== GOAL OF THE EXERCISE ==
Would you give the entries below again, precisely as they are written?

== RECORDED DATA ==
_ _ _ _
Ba4SbAs (Cmcm)

Ba4SbAs was derived from Ba2As (I4/mmm) by replacing 50% of the As by Sb in an ordered pattern.

Method
We optimised the atoms and lattice with plane-wave r2SCAN in our DFT code, keeping the symmetry. For comparison we relaxed it with the hybrid HSE06 (our DFT code) and PBEsol (our DFT code).

Computing times, on virtual CPUs of a shared AMD EPYC server
Method | k-points | One run
r2SCAN (our DFT code) | 5×5×5 | 2.2 min on 1 CPU
PBEsol (our DFT code) | 5×5×5 | 66 s on 1 CPU
r2SCAN+SOC (our DFT code) | 5×5×5 | 2.3 min on 4 CPUs
HSE06 (our DFT code) | 5×5×5 | 64 s on 12 CPUs
One run is the wall time to compute the 12-atom cell from scratch, at fixed geometry with those k-points, plus any analysis of its bands, orbitals and charges, which differs between methods.

HSE06 tends to make a metal's bands too wide and its moments too large, so a GGA is often nearer to measurement. The density of states is a broadened average over interpolated bands, and can be 20% or more from the value at the Fermi level itself.

Structure
The crystal is orthorhombic (Cmcm). Its primitive cell in extended XYZ format, in Å:
12
Lattice="0 5.1514 5.1514 0 -5.1737 5.1737 9.2423 -2.5757 -2.5757" pbc="T T T"
Sb 2.52 2.576 2.576
Sb 6.722 -0.011 5.163
As 2.413 -2.587 2.587
As 6.829 0 0
Ba 0 2.57 5.157
Ba 0 -2.592 5.168
Ba 0 -0.017 7.744
Ba 0 -0.006 2.581
Ba 5.972 2.576 2.576
Ba 5.797 -2.587 2.587
Ba 3.271 -0.011 5.163
Ba 3.446 0 0

Stability
At 0 K, r2SCAN finds it unstable, with imaginary vibration at the zone centre (down to 30i cm⁻¹). Its r2SCAN energy of mixing from Ba2As and Ba2Sb in the I4/mmm structure is +14 meV/atom.

Properties
Formation energy (eV/atom): r2SCAN gives −1.060, HSE06 gives −0.981, PBEsol gives −0.879
Volume per atom (Å³): r2SCAN gives 41.05, HSE06 gives 41.24, PBEsol gives 38.45
Bulk modulus (GPa): HSE06 gives 25, PBEsol gives 26
Density of states within 0.4 eV of E_F (states/eV per atom): r2SCAN gives 0.55, HSE06 gives 0.43, PBEsol gives 0.70
Shear modulus (GPa): HSE06 gives 15, PBEsol gives 15
Debye temperature from elasticity (K): HSE06 gives 166, PBEsol gives 164

It has no band gap in r2SCAN, and the states at the Fermi level are mainly Ba d. It has none in HSE06 either. GAM in the program VASP disagrees on the formation energy, giving −0.511 eV/atom.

Crystal record: Zr3RuCd2 (P4/mmm)

This crystal was derived from Ti3RuZn2 (P4/mmm) by replacing Zn by Cd, then replacing Ti by Zr.

r2SCAN: meta-GGA DFT (our DFT code), gave the structure
HSE06: hybrid DFT (VASP), at the r2SCAN geometry
PBEsol: plane-wave DFT (our DFT code), relaxed for itself
PBEsol+SOC: plane-wave DFT (VASP), at the r2SCAN geometry

Computing times, on virtual CPUs of a shared AMD EPYC server
Method | k-points | One run
r2SCAN (our DFT code) | 12×12×4 | 54 s on 1 CPU
PBEsol (our DFT code) | 12×12×4 | 36 s on 1 CPU
PBEsol+SOC (VASP) | 12×12×4 | not given
r2SCAN+D3(BJ) (our DFT code) | 12×12×4 | 28 s on 1 CPU
r2SCAN-L (VASP) | 12×12×4 | not given
HSE06 (VASP) | 10×10×4 | not given
One run is the wall time to compute the 6-atom cell from scratch, at fixed geometry with those k-points, plus any analysis of its bands, orbitals and charges, which differs between methods. HSE06 (VASP) takes its exact exchange from every second k-point along each axis.

HSE06 tends to make a metal's bands too wide and its moments too large, so a GGA is often nearer to measurement. The density of states is a broadened average over interpolated bands, and can be 20% or more from the value at the Fermi level itself.

{"space_group": "P4/mmm (No. 123)", "abc_angstrom": [3.258, 3.258, 11.414], "angles": [90, 90, 90], "sites": [["Zr", "1a", 0, 0, 0], ["Zr", "2g", 0, 0, 0.3582], ["Cd", "2h", 0.5, 0.5, 0.1754], ["Ru", "1d", 0.5, 0.5, 0.5]]}

Property | Method and value
Formation energy (eV/atom) | r2SCAN gives −0.289, PBEsol gives −0.270
Volume per atom (Å³) | r2SCAN gives 20.20, PBEsol gives 19.63
Bulk modulus (GPa) | PBEsol gives 120
Density of states at E_F (states/eV per atom) | r2SCAN gives 0.76, HSE06 gives 0.47, PBEsol gives 0.89, PBEsol+SOC gives 0.87
Shear modulus (GPa) | PBEsol gives 33
Debye temperature from elasticity (K) | PBEsol gives 246
Highest phonon at Γ (cm⁻¹) | r2SCAN gives 216, PBEsol gives 217

It has no band gap in r2SCAN, and the states at the Fermi level are mainly Zr d. It has none in HSE06 either. The hybrid HSE06 in our DFT code has no result, as its electronic state failed the program's own checks.

At 0 K, r2SCAN finds no imaginary vibration at the zone centre.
_ _ _ _
== SOLUTION ==
Ba4SbAs (Cmcm)

Ba4SbAs was derived from Ba2As (I4/mmm) by replacing 50% of the As by Sb in an ordered pattern.

Method
We optimised the atoms and lattice with plane-wave r2SCAN in our DFT code, keeping the symmetry. For comparison we relaxed it with the hybrid HSE06 (our DFT code) and PBEsol (our DFT code).

Computing times, on virtual CPUs of a shared AMD EPYC server
Method | k-points | One run
r2SCAN (our DFT code) | 5×5×5 | 2.2 min on 1 CPU
PBEsol (our DFT code) | 5×5×5 | 66 s on 1 CPU
r2SCAN+SOC (our DFT code) | 5×5×5 | 2.3 min on 4 CPUs
HSE06 (our DFT code) | 5×5×5 | 64 s on 12 CPUs
One run is the wall time to compute the 12-atom cell from scratch, at fixed geometry with those k-points, plus any analysis of its bands, orbitals and charges, which differs between methods.

HSE06 tends to make a metal's bands too wide and its moments too large, so a GGA is often nearer to measurement. The density of states is a broadened average over interpolated bands, and can be 20% or more from the value at the Fermi level itself.

Structure
The crystal is orthorhombic (Cmcm). Its primitive cell in extended XYZ format, in Å:
12
Lattice="0 5.1514 5.1514 0 -5.1737 5.1737 9.2423 -2.5757 -2.5757" pbc="T T T"
Sb 2.52 2.576 2.576
Sb 6.722 -0.011 5.163
As 2.413 -2.587 2.587
As 6.829 0 0
Ba 0 2.57 5.157
Ba 0 -2.592 5.168
Ba 0 -0.017 7.744
Ba 0 -0.006 2.581
Ba 5.972 2.576 2.576
Ba 5.797 -2.587 2.587
Ba 3.271 -0.011 5.163
Ba 3.446 0 0

Stability
At 0 K, r2SCAN finds it unstable, with imaginary vibration at the zone centre (down to 30i cm⁻¹). Its r2SCAN energy of mixing from Ba2As and Ba2Sb in the I4/mmm structure is +14 meV/atom.

Properties
Formation energy (eV/atom): r2SCAN gives −1.060, HSE06 gives −0.981, PBEsol gives −0.879
Volume per atom (Å³): r2SCAN gives 41.05, HSE06 gives 41.24, PBEsol gives 38.45
Bulk modulus (GPa): HSE06 gives 25, PBEsol gives 26
Density of states within 0.4 eV of E_F (states/eV per atom): r2SCAN gives 0.55, HSE06 gives 0.43, PBEsol gives 0.70
Shear modulus (GPa): HSE06 gives 15, PBEsol gives 15
Debye temperature from elasticity (K): HSE06 gives 166, PBEsol gives 164

It has no band gap in r2SCAN, and the states at the Fermi level are mainly Ba d. It has none in HSE06 either. GAM in the program VASP disagrees on the formation energy, giving −0.511 eV/atom.

Crystal record: Zr3RuCd2 (P4/mmm)

This crystal was derived from Ti3RuZn2 (P4/mmm) by replacing Zn by Cd, then replacing Ti by Zr.

r2SCAN: meta-GGA DFT (our DFT code), gave the structure
HSE06: hybrid DFT (VASP), at the r2SCAN geometry
PBEsol: plane-wave DFT (our DFT code), relaxed for itself
PBEsol+SOC: plane-wave DFT (VASP), at the r2SCAN geometry

Computing times, on virtual CPUs of a shared AMD EPYC server
Method | k-points | One run
r2SCAN (our DFT code) | 12×12×4 | 54 s on 1 CPU
PBEsol (our DFT code) | 12×12×4 | 36 s on 1 CPU
PBEsol+SOC (VASP) | 12×12×4 | not given
r2SCAN+D3(BJ) (our DFT code) | 12×12×4 | 28 s on 1 CPU
r2SCAN-L (VASP) | 12×12×4 | not given
HSE06 (VASP) | 10×10×4 | not given
One run is the wall time to compute the 6-atom cell from scratch, at fixed geometry with those k-points, plus any analysis of its bands, orbitals and charges, which differs between methods. HSE06 (VASP) takes its exact exchange from every second k-point along each axis.

HSE06 tends to make a metal's bands too wide and its moments too large, so a GGA is often nearer to measurement. The density of states is a broadened average over interpolated bands, and can be 20% or more from the value at the Fermi level itself.

{"space_group": "P4/mmm (No. 123)", "abc_angstrom": [3.258, 3.258, 11.414], "angles": [90, 90, 90], "sites": [["Zr", "1a", 0, 0, 0], ["Zr", "2g", 0, 0, 0.3582], ["Cd", "2h", 0.5, 0.5, 0.1754], ["Ru", "1d", 0.5, 0.5, 0.5]]}

Property | Method and value
Formation energy (eV/atom) | r2SCAN gives −0.289, PBEsol gives −0.270
Volume per atom (Å³) | r2SCAN gives 20.20, PBEsol gives 19.63
Bulk modulus (GPa) | PBEsol gives 120
Density of states at E_F (states/eV per atom) | r2SCAN gives 0.76, HSE06 gives 0.47, PBEsol gives 0.89, PBEsol+SOC gives 0.87
Shear modulus (GPa) | PBEsol gives 33
Debye temperature from elasticity (K) | PBEsol gives 246
Highest phonon at Γ (cm⁻¹) | r2SCAN gives 216, PBEsol gives 217

It has no band gap in r2SCAN, and the states at the Fermi level are mainly Zr d. It has none in HSE06 either. The hybrid HSE06 in our DFT code has no result, as its electronic state failed the program's own checks.

At 0 K, r2SCAN finds no imaginary vibration at the zone centre.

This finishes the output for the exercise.